Authors
Catalina Jerez (CIRES,Dept. of Civil, Env. and Arch. Eng.|Univ. of Colorado Boulder), Rajagopalan Balaji (CIRES,Dept. of Civil, Env. and Arch. Eng.|Univ. of Colorado Boulder), Emerson LaJoie (NOAA|NWS|NCEP|CPC), Matthew Rosencrans (NOAA|NWS|NCEP|CPC), Seth Shanahan (Colorado River Program Manager, Southern Nevada Water Authority), Sarah Baker (USBR), Paul Miller (NOAA|CBRFC), Edith Zagona (|CADSWES|Dept. of Civil, Env. and Arch. Eng.|Univ. of Colorado Boulder)
Abstract
Increased climate variability and increased water use make effective water resource management in the Colorado River Basin essential. Streamflow forecasts play a pivotal role in informing operational decisions, with the Colorado River Midterm Modeling System relying heavily on accurate predictions to inform water allocation decisions and reservoir operations.
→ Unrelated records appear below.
CuY (Pm-3m)
functional: PBEsol
remark: without LO-TO splitting
highest optical phonon frequency at Γ: 147 cm⁻¹

ZnGeN2 (R-3m)
functional: PBEsol
remark: without LO-TO splitting
highest optical phonon frequency at Γ: 629 cm⁻¹
measured: ZnGeN2 (Pna21): highest zone-centre phonon 785.9 cm⁻¹ (single crystal, polarized micro-Raman)

RuWMo2 (Fm-3m)
functional: PET-OMAD-S (machine-learned potential)
remark: without LO-TO splitting
highest optical phonon frequency at Γ: 183 cm⁻¹

AuCu3-type ScIn3 (Pm-3m)
functional: PBEsol
remark: without LO-TO splitting
highest optical phonon frequency at Γ: 191 cm⁻¹

BaSi (barium monosilicide) (Cmcm)
functional: PET-OMAD-S (machine-learned potential)
remark: without LO-TO splitting
highest optical phonon frequency at Γ: 352 cm⁻¹

rock-salt calcium selenide
functional: PBEsol
remark: without LO-TO splitting
highest optical phonon frequency at Γ: 182 cm⁻¹
measured: highest zone-centre phonon 168 cm⁻¹ (single crystal, infrared reflection)

LiBaF3 (Pm-3m), at 8 GPa
functional: PBEsol
remark: without LO-TO splitting
highest optical phonon frequency at Γ: 472 cm⁻¹

ordered Cd0.5Zn0.5Te (P-4m2)
functional: PET-OMAD-S (machine-learned potential)
remark: without LO-TO splitting
highest optical phonon frequency at Γ: 174 cm⁻¹

Sr2AsBr (R-3m)
functional: PET-MAD-S 1.6 (machine-learned potential)
remark: without LO-TO splitting
highest optical phonon frequency at Γ: 162 cm⁻¹

cubic boron arsenide (F-43m), uniaxially strained by -1.5% along [110]
functional: PBEsol
remark: without LO-TO splitting
highest optical phonon frequency at Γ: 705 cm⁻¹
measured: unstrained BAs (zinc blende, F-43m): highest zone-centre phonon 697.7 cm⁻¹ (single crystal, Raman spectroscopy)

Zn2Nb (Fd-3m)
functional: PET-MAD-S 1.6 (machine-learned potential)
remark: without LO-TO splitting
highest optical phonon frequency at Γ: 321 cm⁻¹

Pb2SnSe3 (I4/mmm)
functional: PBEsol
remark: without LO-TO splitting
highest optical phonon frequency at Γ: 126 cm⁻¹

alpha-calcium fluoride, under an applied pressure of 5 GPa
functional: PBEsol
remark: without LO-TO splitting
highest optical phonon frequency at Γ: 348 cm⁻¹
measured: CaF2 (fluorite, Fm-3m) at ambient pressure: highest zone-centre phonon 323 cm⁻¹ (single crystal, 300 K, Raman spectroscopy)

cubic barium fluoride, under an applied pressure of 5 GPa
functional: PBEsol
remark: without LO-TO splitting
highest optical phonon frequency at Γ: 274 cm⁻¹
measured: BaF2 (fluorite, Fm-3m) at ambient pressure: highest zone-centre phonon 240.9 cm⁻¹ (single crystal, 300 K, Raman spectroscopy)

TaW3 (P4_2/mmc)
functional: PBEsol
remark: without LO-TO splitting
highest optical phonon frequency at Γ: 249 cm⁻¹

NbAs2 (niobium diarsenide) (C2/m)
functional: PET-OMAD-S (machine-learned potential)
remark: without LO-TO splitting
highest optical phonon frequency at Γ: 276 cm⁻¹
measured: highest zone-centre phonon 300 cm⁻¹ (monoclinic, single crystal, 10 K, polarized Raman scattering)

However, forecasting seasonal runoff remains a significant challenge due to the complex interplay of hydroclimatic variables across different times-scales. To address this problem, we develop a multi-model ensemble approach for seasonal streamflow forecast using machine learning techniques -Random Forest (RF) and Gradient Boosting Machine GBM) -for runoff season flows (April 1 - July 31) at the gauge of Lees Ferry, Arizona, CRB. The ensemble is trained over n iterations to improve robustness and capture model uncertainties. RF is implemented using three R packages (randomForest, ranger and rfsrc), while GBM utilizes two packages (gbm and xgboost). The model predictors include antecedent basin conditions (PRISM), Snow Water Equivalent (SWE), mean Ensemble Streamflow Prediction (ESP), North American Multi-Model Ensemble (NMME), and large-scale oceanic-atmospheric teleconnections (Sea Surface Temperature (SST) patterns, Pacific Decal Oscillation (PDO), and Atlantic Multidecadal Oscillation (AMO)). The models are trained (validated) separately for lead-times spanning 0 to 24 months over the period 1983 - 2019 (2020 - 2024). Results indicate at short lead-times (0 - 3 months), ESP, SWE and NMME provide the strongest predictability. At medium lead-time (4 - 9 months), NMME becomes significant, along with SST anomalies, which contribute most to predictability for longer lead-times (> 9 months). RF and GBM consistently outperform the climatological benchmark and ESP, particularly for lead-times beyond 6 months. RF reduces ensemble median forecast errors by 10% +- 2.5% (~ 0.4 to 0.65 MAF) compared to ESP in Root Mean Square Error (RMSE) reductions. Although GBM performs very well when looking at short lead-times, RF outperforms the former when looking at longer lead-times. The (Continuous) Ranked Probability Skill Scores confirm the increased reliability of these models, whereby GBM has a slight edge at shorter lead-times. The inclusion of NMME data improves predictive performance largely at mid-lead-times-results where RF and GBM both hone the integration of the climate signal.